*What to do:*
Three statements about the blog post on gin follow. For each one, say yes or no according to whether it agrees with the post, and quote the words that decide it.
1. The class was taught by the Bar Manager of River and Rail Restaurant.
2. Plymouth Gin is made at several distilleries.
3. The lemon peel was rubbed on the stem of the glass before it was rubbed around the rim.

*Document section:*
-=-=-=-=-
Gin Glorious Gin And Pimiento Cheese & Lobster Potato Chips!

http://riverandrailrestaurant.com

I have a new appreciation for gin. Shane Lumpp, Bar Manager, River and Rail Restaurant introduced us to the nuances of gin in his Cocktails 101 Class earlier this month. Here’s some fun facts about gin from class:

The word Gin comes from the word Genever which in Dutch means juniper.  The English shortened it Geneva which lead to the term “Gin”. 

Gin was first produced by the Dutch in Holland where the term “Dutch Courage” comes from.   Dutch mercenaries hired out by the English would consume vast amounts of Gin which made them more aggressive in battle.

I usually prefer vodka in my martinis, but I found Plymouth Gin to be delightful in this River and Rail Martini.  It was made with Plymouth Gin. Plymouth Gin is produced at a single distillery in Plymouth, England at the Blackfriars Distillery. It has somewhat more earthy flavors and typically not as juniper flavor.  (That is probably why I liked it so much. I appreciate the juniper in Gin, but it is a bit “flowery” for my taste.)

Plymouth Gin

gin martini

Shane rubbed lemon peel around the rim of the martini glass and then he rubbed the peel on the stem of the glass.  He explained that the scent of the lemon will adhere to your fingers. People naturally wave their fingers in front of their face when they are talking and having a good time so the lemon will permeate the air and enhance the lemony cocktail experience.   Love this!
-=-=-=-=-
*Data below:*
and once more with its metal's carbides, nitrides, oxides and phosphides free to grow and one atomic layer of the film within reach. Any carbon of its own can also become graphite, with no barrier, in a third such run, and in no other. No other solid has a surface of its own, so the model can miss the growth of an oxide that ends a real window. Si or B that nothing takes up stays adsorbed, so its dose limits itself by assumption.", "crowding": "A fragment's binding weakens as in DFT's layers of it, or of one with the same two or more atoms other than H, and steeply beyond the densest, which a small cell can make too sharp for a large ligand. Any other, and NH3, is raised by the layer's spreading pressure times its van der Waals footprint, and if it's volatile by at most its binding. A gas with a calculated vapour pressure counts as volatile above 1e-4 Pa, a sharp switch that can itself set an onset. A metal complex's saddle is raised as its reactants are, and any other by the mean of its two sides. There are no hydrogen bonds between unlike species, so NH3 and H2O are hindered too much. In 267 of our rev-vdW-DF2 calculations of a fragment or a saddle in a layer of another, made after this rule was chosen, the mean rise was 0.60 eV, and 0.93 eV by this rule, whose mean error was 0.45 eV (68% of the rises' mean size). 67% of those layers were of O, H, NH or Cp, and 89% on pure metals. A full layer can jam, since a step's products need their whole size in it, which can give a false lack of growth. Growth can be very sensitive to those sizes: making one residue 7% smaller cut one cycle's a hundredfold, and giving fragments that differ only in H their own sizes, in place of one, moved some onsets by over 200 K, in several functionals alike. The model also assumes that H crowds only H, that bare metal atoms crowd only each other, that a co-reactant's own O, N, halogen, Si, B, Al or Zn species crowd only each other (but for O beside a halide or oxide precursor), and that all the rest crowd each other. In DFT's layers those groups do crowd each other. The assumption stands in for a real layer's defects and for reactions on top of it, so the groups' amounts can add up to more than a real face holds. One further run has a single group."}, "checks_against_measurements": ["This model missed our pass mark against published processes (70% of each outcome right, and temperatures within 50 K, better than guessing their median and 75% in order). So did an earlier version, whose cases guided its changes. It ran at its own doses, on flat faces, and is fitted to no case, but wasn't built blind to any. Growth counted, self-limited or not, at any temperature that the paper tried, unless one foreign solid stayed favoured. The figures are rev-vdW-DF2's. Its new cases are too few for a pass. Of 6 processes that grew the metal, it grew it in 3, but all of those are just old cases with one more dose. In 6 that grew an oxide or a nitride, it grew no metal, but nothing else either. For 7 precursors, its temperatures of decomposition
-=-=-=-=-
*Output for this task:*
1. Yes: "Shane Lumpp, Bar Manager, River and Rail Restaurant introduced us to the nuances of gin in his Cocktails 101 Class"
2. No: "Plymouth Gin is produced at a single distillery in Plymouth, England"
3. No: "Shane rubbed lemon peel around the rim of the martini glass and then he rubbed the peel on the stem of the glass."